Ahmed Nur Abdi Daud is a man on a mission to end hunger.

He is a key ally of WFP’s in his role as one of the eight regional coordinators for the Government’s Productive Safety Net Programme (PSNP), arguably the biggest safety net in Sub-Saharan Africa reaching about 8 million people who would otherwise face severe food scarcity.

For Ahmed, this is not just a job. It is a calling.

“I grew up in Dagahabour woreda, about 170 km from Jigjiga in this [Somali] region,” says Ahmed, who is now the Somali Region PSNP coordinator. “We did not have much — ours was an average family but my parents afforded me an education.”

Ahmed’s home district is one of those receiving assistance through PSNP. The programme provides conditional cash transfers to 1.7 million people in return for their work on community assets including water and soil conservation and road building. In support of the Government’s scaling up of PSNP to respond to shocks, WFP is also providing over 600,000 people with cash transfers.

“After my university studies, I got the opportunity to come back and work with the food security bureau,” says Ahmed. “Every day, I’m pre-occupied with thoughts of solving the chronic food insecurity for my people — it is challenging, but also rewarding especially when you see a family that was previously borrowing to buy food making progress towards being able to feed themselves.”

The success of PSNP in Ethiopia can be attributed to many factors. One of them is the investment in human resources — the continuous and rigorous training of Government officials responsible for the day-to-day running of the programme.

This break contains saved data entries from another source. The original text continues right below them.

Formula, Functional, φBn [eV]
Cu(111) on SiO2(100) (rutile type), ML-r²SCAN+rVV10 with HSE06 band edges, 2.47
In(101) on KTaO3(110) (cubic perovskite structure), ML-r²SCAN+rVV10 with HSE06 band edges, -0.57
Ce(111) on orthorhombic perovskite-structured YAlO3(100), ML-r²SCAN+rVV10 with HSE06 band edges, 2.39
CuZn(110) on TiO2(101) (rutile type), ML-r²SCAN+rVV10 with HSE06 band edges, 0.41
Cr(110) on MgTiO3(10−14) (ilmenite structure), ML-r²SCAN+rVV10 with HSE06 band edges, 0.83
TiN(001) on orthorhombic perovskite-structured LaInO3(010), ML-r²SCAN+rVV10 with HSE06 band edges, 1.00
Co(0001) on fluorite-structured CaF2(111), ML-r²SCAN+rVV10 with HSE06 band edges, 3.79
CuZn(110) on TiO2(101) (anatase type), ML-r²SCAN+rVV10 with HSE06 band edges, 0.16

A fitted model's guesses for materials that may not exist:

With an ML model of the study of adsorption in HSE06+D4 (starting from r2SCAN's structures), we obtain for the (001) surface of Ag2ZnSiO4 (space group Pc) an adsorption energy of O by HSE06+D4 of 3.63 eV.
Estimates, from a fitted model

# ML-estimated static dielectric constant; ML-estimated Debye temperature θ_D [K]; ML-estimated bulk modulus [GPa]; ML-estimated highest phonon frequency [cm⁻¹]
Li₂NaZn₂H₅C₄O₁₄ | 7.3 424 43.9 2724
Li2Cu3H8S4O16 | 5.7 376 34.7 2806
Mg₀.₁₅Fe₀.₈₅O [Fm3̄m, No. 225] | 16.8 496 159 536
Au1 K1 O12 P4 | 5.3 317 28.9 1259
EuTiSbO6 | 22.4 465 156 797
TlHo(MoO4)2 | 13.9 277 71 917
Bi1 Ca4 O10 P3 | 12.4 395 76 1091
PrTaO4 | 21.6 404 156 816
Bi3 Ca4 Gd1 O10 [Cm, No. 8] | 19.9 314 72 655
La2Ti3PbO10 | 100 430 127 842
Ca1 O6 Pb1 Zr2 | 65 457 140 772
Na1.5Li0.5O | 9.2 546 56 399
K₃Sb₀.₉₈As₀.₀₂ | 9.7 176 13.7 139
Pt(NO₃)₂ (platinum dinitrate) [P2₁/c, No. 14] | 5.1 241 25.1 1562
Sr5Ta3.38Nb0.62O15 [P-3m1] | 34.1 387 128 903
Ca1 Ge1 O5 Sn1 | 14.6 459 112 859
As1 F1 S2 | 9.1 186 12.7 532
Ba₂NbCr₀.₀₀₁InMo₀.₀₁₉O₆.₀₆ | 30.9 456 152 798
Co1 Ga2 Ho2 O10 Sm2 | 16.7 424 160 734
TlC₆H₅N₂O₆ [P2₁/c, No. 14] | 5.9 249 15.6 3176
Lu0.35Gd0.65VO4 | 11.2 395 130 895
In1 N4 Tb3 | 35.3 428 162 519
Bi2 O16 Pd1 S4 | 10.8 278 34.1 1275
SrGd2Ta2Te3O15 | 26.9 346 89 853
Fe1 Mg1 O9 Si2 Sr3 | 9.9 482 112 971
F12 Ni3 Rh2 | 5.1 390 78 603
Ba3 Fe1 O9 Ta2 | 29.4 390 148 797
Ba1 In1 Mn1 O5 Pr1 | 21.5 363 119 646
N2 O7 Sr1 Zn1 | 6.3 299 38.9 1481
Ce3 Cl3 Fe4 O18 W3 | 14.5 310 86 917
HGd(WO4)2 [C2/c] | 12.1 325 114 1382
O6 Te1 Zn1 Zr1 [P2₁2₁2, No. 18] | 16.1 473 162 756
Estimates from a network trained on simulations

1. Rh5Ga2 [Cmcm]: ML-DFT (r2SCAN) reflectance at 650 nm 67.5 %
2. Sr$_{3}$Nb$_{2}$ScO$_{9}$ [P4/mmm, No. 123]: ML-r2SCAN+U reflectance at 650 nm 5.3 %
3. Y3Cu12Ga [P4/mmm]: ML-DFT (r2SCAN) reflectance at 650 nm 62.4 %
4. WIr$_{3}$Ga$_{2}$ [P4/mmm, No. 123]: ML-DFT (r2SCAN) reflectance at 650 nm 56.6 %
5. Mg$_{2}$CuSb$_{3}$As$_{3}$ [C2/m, No. 12]: ML-r2SCAN+rVV10 reflectance at 650 nm 46.6 %
6. ScPdIn$_{5}$ [P4/mmm, No. 123]: ML-DFT (r2SCAN) reflectance at 650 nm 64.2 %
7. HfGeCrMn [F-43m]: ML-DFT (r2SCAN) reflectance at 650 nm 52.1 %
8. Po2PSe4 [I-42m]: ML-DFT (r2SCAN) reflectance at 650 nm 41.0 %
9. AlCuGa$_{6}$ [P4/mmm, No. 123]: ML-DFT (r2SCAN) reflectance at 650 nm 87.8 %
10. Te$_{3}$IrPtSe$_{3}$ [P4mm, No. 99]: ML-r2SCAN+rVV10 reflectance at 650 nm 48.7 %
11. LiAu$_{4}$InSn$_{6}$ [R3m, No. 160]: ML-DFT (r2SCAN) reflectance at 650 nm 69.8 %
12. InRuP [Pnma, No. 62]: ML-DFT (r2SCAN) reflectance at 650 nm 47.2 %
13. Ag$_{5}$Ir$_{3}$ [I$\bar{4}$m2, No. 119]: ML-DFT (r2SCAN) reflectance at 650 nm 68.6 %
14. ZrTiP2Si4 [Amm2]: ML-DFT (r2SCAN) reflectance at 650 nm 52.5 %
15. TiCoPtRh [Pmmm, No. 47]: ML-DFT (r2SCAN) reflectance at 650 nm 63.1 %
16. Ti$_{6}$NbIn [P4/nbm, No. 125]: ML-DFT (r2SCAN) reflectance at 650 nm 56.6 %
17. Nd$_{2}$Cu$_{3}$AgAs$_{3}$Au [I4/mmm, No. 139]: ML-DFT (r2SCAN) reflectance at 650 nm 49.5 %
18. YZn5Ga7 [Imm2]: ML-DFT (r2SCAN) reflectance at 650 nm 79.8 %
19. Ta$_{2}$CoAs [P2$_{1}$/m, No. 11]: ML-DFT (r2SCAN) reflectance at 650 nm 50.7 %
20. SrTi$_{7}$Nb$_{7}$Cr$_{14}$Au$_{4}$ [P$\bar{4}$2m, No. 111]: ML-DFT (r2SCAN) reflectance at 650 nm 57.3 %
21. HoZn3Co3Ni11Au2 [R-3m]: ML-DFT (r2SCAN) reflectance at 650 nm 65.4 %
22. Ta$_{3}$Hf [Pmm2, No. 25]: ML-DFT (r2SCAN) reflectance at 650 nm 62.1 %
23. Y$_{5}$CuGeP$_{2}$Rh$_{4}$ [C2/m, No. 12]: ML-DFT (r2SCAN) reflectance at 650 nm 49.0 %
24. YNiIn [Pnma, No. 62]: ML-DFT (r2SCAN) reflectance at 650 nm 54.4 %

# Learned estimates of DFT results for real and hypothetical materials (not calculations)

1. glassy Si0.97Zr0.03O0.211N1.193: ML-r2SCAN with HSE06's shift (remark: a learned potential made the glass; this method failed a lab check) predicted Tauc gap 3.9 eV
2. Ta3Co2In (P4/mmm): ML-r2SCAN plasma frequency 3.3 eV
3. Ag(111)/AlN(11−20) stack: ML-r2SCAN+rVV10 (remark: this method failed a lab check) work of separation 1.2 J/m²
4. Ir(111)/NaCl(001) stack: ML-r2SCAN+rVV10 with HSE06 band edges electron barrier 3.6 eV
5. CsTiBO4 (P63mc), (21-31) surface: ML-r2SCAN ionization potential 5.6 eV
6. Mn in Ta at 850 K: ML-r2SCAN free energy of segregation to grain boundaries -0.7 eV
7. Cs2RbMgF6 (Fm-3m): ML-r2SCAN formation energy -3.0 eV/atom
8. Ca3ReTeWO13 (C2/m): ML-r2SCAN formation energy -2.2 eV/atom
9. ThCo4Ga (Cccm): ML-r2SCAN bulk modulus 137 GPa
10. In6B5H20C30Cl9 (P-1): ML-HSE06 predicted band gap 1.5 eV
11. ScTiN (110) (Cmmm): ML-r2SCAN adsorption energy of N by r2SCAN -2.9 eV
12. P63/mmc MoS2(0001) on Pbca PdSe2(001): ML-r2SCAN+rVV10 (remark: this method failed a lab check) work of separation 0.3 J/m²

# Predictions of a model fitted to DFT (not first-principles results)

ML-DD-RSH-CAM run on tetragonal Ag2MgSnS4 (No. 82), Al(Sn) center (remark: further charges may be stable) finished: transition level above valence band (0/-1) = 0.49 eV
ML-r²SCAN run on Pd8Sb (P4/nmm) finished: shear modulus = 39.7 GPa
ML-r2SCAN+rVV10 run on amorphous Mg49Ta47B4 oxynitride with 22% N (remark: a learned potential made the glass) finished: density = 6.48 g/cm³
ML-r2SCAN+U, with HSE06's ε∞ run on monoclinic FeP3O11 (No. 15) finished: static permittivity = 6.37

Surrogate-model predictions:

ML-r2SCAN meta-GGA gives the Si–Ti antisite pair in Ti4SiC2 (#63) (charge: 0) an energy to exchange two nearby atoms of 4.42 eV.
ML-r2SCAN meta-GGA predicts that the Bi–Pt antisite pair in BaPtBi3 (#31) (charge: 0) has an energy to exchange two nearby atoms of 1.48 eV.
ML-r2SCAN meta-GGA gives Cu and In on each other's sites in Zn2Cu2In (P4/mbm) (charge: 0) an energy to exchange two nearby atoms of 0.79 eV.
ML-r2SCAN meta-GGA predicts that the V–Mo antisite pair in V2MoO8 (#8) (charge: 0) has an energy to exchange two nearby atoms of 0.10 eV.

# Estimates from a network trained on simulations (not first-principles results)

We ran ML-r²SCAN on Ni2IrZn [Amm2] and found that its absorption of a small sphere in water (400 to 700 nm) is 14.2 μm²/μm³.

We ran ML-r²SCAN on NiCr2 [P63/mmc] and found that its absorption of a small sphere in water (400 to 700 nm) is 8.75 μm²/μm³.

GdY3O6 (space group C2, no. 5) | ML-GW (G₀W₀@r²SCAN) | estimated electronic band gap: 6.09 eV
TlRe8Te8Si8Cl31 (space group P1, no. 1) | ML-HSE06+D3 | estimated electronic band gap: 2.19 eV
Na2MnO3 (space group Cmcm, no. 63) | ML-HSE06 | estimated electronic band gap: 2.92 eV
CaZn3Cd4O8 (space group C2/m, no. 12) | ML-HSE06 | estimated electronic band gap: 1.76 eV
K3YAc2Se6 (space group C2/m) | ML-DD-r²SCANH with spin-orbit coupling | estimated electronic band gap: 3.77 eV
ZnCoCu4GeO7 (space group Pmmm, no. 47) | ML-HSE06 | estimated electronic band gap: 2.10 eV
K3Rb3TcGeO6 (space group P1, no. 1) | ML-HSE06 | estimated electronic band gap: 2.32 eV
KSb2O4(PO4) (space group C2/c) | ML-HSE06 | estimated electronic band gap: 4.33 eV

Output of a DFT surrogate for real and hypothetical materials:

Sc2GeP (I41/amd), (100) surface
functional: ML-r2SCAN
meta-GGA (r2SCAN) adsorption energy for *S: -1.72 eV

amorphous C89B11 oxide
functional: ML-r2SCAN
remark: a learned potential made the glass
ε$_{s}$: 4.62

Cd2MgTe3 (Cc), (010) surface
functional: ML-r²SCAN+rVV10
ionization potential: 5.79 eV

CoMgBaN$_{2}$ (C2/m, monoclinic)
functional: ML-r2SCAN
m$_{h}$*: 2.96 m0

KMgFeO2 (Cccm), at 300 K
functional: ML-r²SCAN+U
lattice contribution to thermal conductivity in the isotopically pure limit: 3.9 W m-1 K-1

Pt$_{6}$U$_{3}$Rb$_{4}$KS$_{15}$ (Fmmm, orthorhombic)
functional: ML-HSE06
estimated electronic band gap: 1.75 eV

ZnYSnS$_{3}$ (Pnma, orthorhombic)
functional: ML-r²SCAN+rVV10
shear modulus: 24.0 GPa

ZnPd$_{2}$Li$_{2}$ (P-3m1, trigonal)
functional: ML-r²SCAN+rVV10
bulk elastic modulus: 77 GPa

SmVO$_{4}$(010) [C2/c] with a BiGaO$_{3}$(100) overlayer
functional: ML-r²SCAN+rVV10 with HSE06 band edges
remark: 4f levels left out
VBO (BiGaO$_{3}$ − SmVO$_{4}$): 0.99 eV

RbF(100)/SrMg$_{2}$N$_{2}$(0001) junction
functional: ML-r²SCAN+rVV10
remark: this method failed a lab check
work of separation: 0.50 J/m²

interface of InAs with Al$_{0.125}$Ga$_{0.875}$As$_{0.625}$Sb$_{0.375}$ on a (110) GaSb substrate
functional: ML-HSE06 + SOC
remark: this method failed a lab check
CBO (Al$_{0.125}$Ga$_{0.875}$As$_{0.625}$Sb$_{0.375}$ − InAs): 0.27 eV

Ag(001) deposited on B-type pentoxide-structured Nb$_{2}$O$_{5}$(110)
functional: ML-r²SCAN+rVV10 with HSE06 band edges
φ$_{Bn}$: 1.12 eV

Ru(0001) deposited on wurtzite-structured GaN(11−20)
functional: ML-r²SCAN+rVV10
remark: this method failed a lab check
work of separation: 2.46 J/m²

amorphous Ga0.8Ge0.2O1.6 on 4H-SiC
functional: ML-r²SCAN with hybrid band edges
remark: a learned potential made the glass; this method failed a lab check
electron injection barrier: -0.82 eV

NbIr in contact with diamond(100)
functional: ML-r2SCAN
interfacial energy γ: 4.07 J/m²

Hf$_{0.25}$Te$_{0.42}$S$_{0.33}$ glass
functional: ML-r²SCAN+rVV10
remark: a learned potential made the glass
dens.: 6.36 g cm⁻³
Output of a DFT surrogate for real and hypothetical materials

- Y2Ru2Zn [No. 71], (Ru_Zn + Zn_Ru) defect complex, charge: 0: ML-r2SCAN meta-GGA site-exchange energy for two neighboring atoms 0.51 eV
- SrHgGeSe4 [No. 40]: ML-r2SCAN+rVV10 modulus of rigidity 17.7 GPa
- Rb2GdFeO4 [No. 164]: ML-HSE06 hybrid DFT predicted bandgap 3.74 eV
- Ta3AlNi4Pt4 [No. 162]: ML-r2SCAN meta-GGA predicted bandgap 0.00 eV
- film of TaRu(101) on Bi2Se3O10(110): ML-r2SCAN+rVV10 (remark: this method failed a lab check) ideal work of separation 3.61 J m⁻²
- non-crystalline 42.3SiO2-17.9La2O3-29.5ZrO2-10.3Nb2O5 (mol%): ML-r2SCAN with HSE06's shift (remark: a learned potential made the glass; this method failed a lab check) predicted Tauc gap 4.79 eV
- Tl in Ta at 850 K: ML-r2SCAN meta-GGA free energy of grain boundary segregation -0.51 eV
- Al3Mn gate on a-Al2O3: ML-r2SCAN meta-GGA (remark: a learned potential made the glass) unrelaxed work of separation 1.34 J m⁻²
- β-AlxIn1−xGaO3 (x = 0.75)/β-AlGaO3 interface, coherently strained to (001)-oriented β-Al1.25In0.25Ga0.5O3: an ML model of a dielectric-dependent hybrid + spin-orbit coupling (remark: this method failed a lab check) valence band offset (first layer relative to the second layer) 0.11 eV
- CaAcAsH2(130) [No. 63]: ML-r2SCAN meta-GGA surface energy σ 0.66 J m⁻²
- Al(111)–1L-GeS interface: ML-r2SCAN+rVV10 with HSE06 band edges (remark: this method failed a lab check) φBn 0.90 eV
- YAu contact to diamond(111): ML-r2SCAN with HSE06 band edges (remark: this method failed a lab check) φBn 4.20 eV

Approximate values from a learned model

1. (010)-oriented K₂Mg₃CdTe₂Se₃ surface (space group Pc): ML-r2SCAN+rVV10 IP 4.99 eV
2. C₈H₁₈N₄O₆ (space group P2₁/c): ML-r²SCAN conduction-band effective mass 7.8 m0
3. crystalline AgSb–a-HfO₂ interface, with 4.5 O/nm² at the interface: ML-r²SCAN (remark: a learned potential made the glass; this method failed a lab check) EWF 5.18 eV
4. film of orthorhombic LaAsTe(001) on cubic BaS(100): ML-r2SCAN+rVV10 with HSE06 band edges valence band offset of LaAsTe with respect to BaS 1.87 eV
5. Nb₂Pt₉Zn (space group P4/mmm): ML-r²SCAN unscreened plasma frequency 2.09 eV
6. YGa₃N₄ (space group Cm), Ga on the N site (Ga_N): ML-r2SCAN with HSE06 band edges (remark: further charges may be stable) (+1/0) donor level above the valence band 1.69 eV
7. Y₀.₅Bi₀.₅ScO₃/SrZrO₃ heterostructure, (001) orientation, at the in-plane lattice constant of NdGaO₃: an ML model of a dielectric-dependent hybrid + spin-orbit coupling (remark: this method failed a lab check) conduction band offset of SrZrO₃ with respect to Y₀.₅Bi₀.₅ScO₃ 0.27 eV
8. In(101) on Ti-ended CaTiO3(010) (orthorhombic perovskite structure): ML-r2SCAN+rVV10 with HSE06 band edges electron injection barrier 0.26 eV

WFP and partners have developed public works guidelines to steer the implementation of appropriate and high quality projects based on the specific needs of the different parts of the country. This has allowed Government workers like Ahmed to learn specialized skills relevant to the type of communal projects that best suit the needs of families living in the Somali Region.

A water birka (pan) is one the communal asset that is highly beneficial to livestock keepers in the Somali Region. Photo: WFP/Martin Karimi

At the national level, in 2019 alone, about US$10 million has been allocated for human development, mainly to address capacity development needs of the front-line government staff.

“I have acquired skills in managing physical resources, human resources, programme targeting, resource transfers, public works planning, implementation, monitoring and working with different stakeholders as a result of training delivered through PSNP,” says Ahmed.

“These skills have helped me navigate the complexities of PSNP,” he says. “Without the training, it would have been very difficult — even impossible — to do my job.”

Ahmed has advanced his studies earning a MSc in Disaster Risk Management and Sustainable Development.

“I have to stay abreast in this field for me to better serve the community,” says Ahmed. “It gives me great joy and motivation to see some of the very poor families that we serve educating their children up to the university level — as the [PSNP] coordinator, I have to be better.”

Ahmed vows to stay the course.

“We will not quit until every last family in Ethiopia can afford a decent meal every day.”

Established in 2005 to address the impact of climate risks on food security, PSNP runs with support from a host of donors and UN agencies, under the leadership of the Government.

Read more: Reeling families back from the edge of a hunger cliff: How Ethiopia’s social safety net is turning lives around

Since 2016, WFP’s PSNP portfolio has received US$97 million in contributions and has assisted approximately 2 million people in Afar and Somali regions.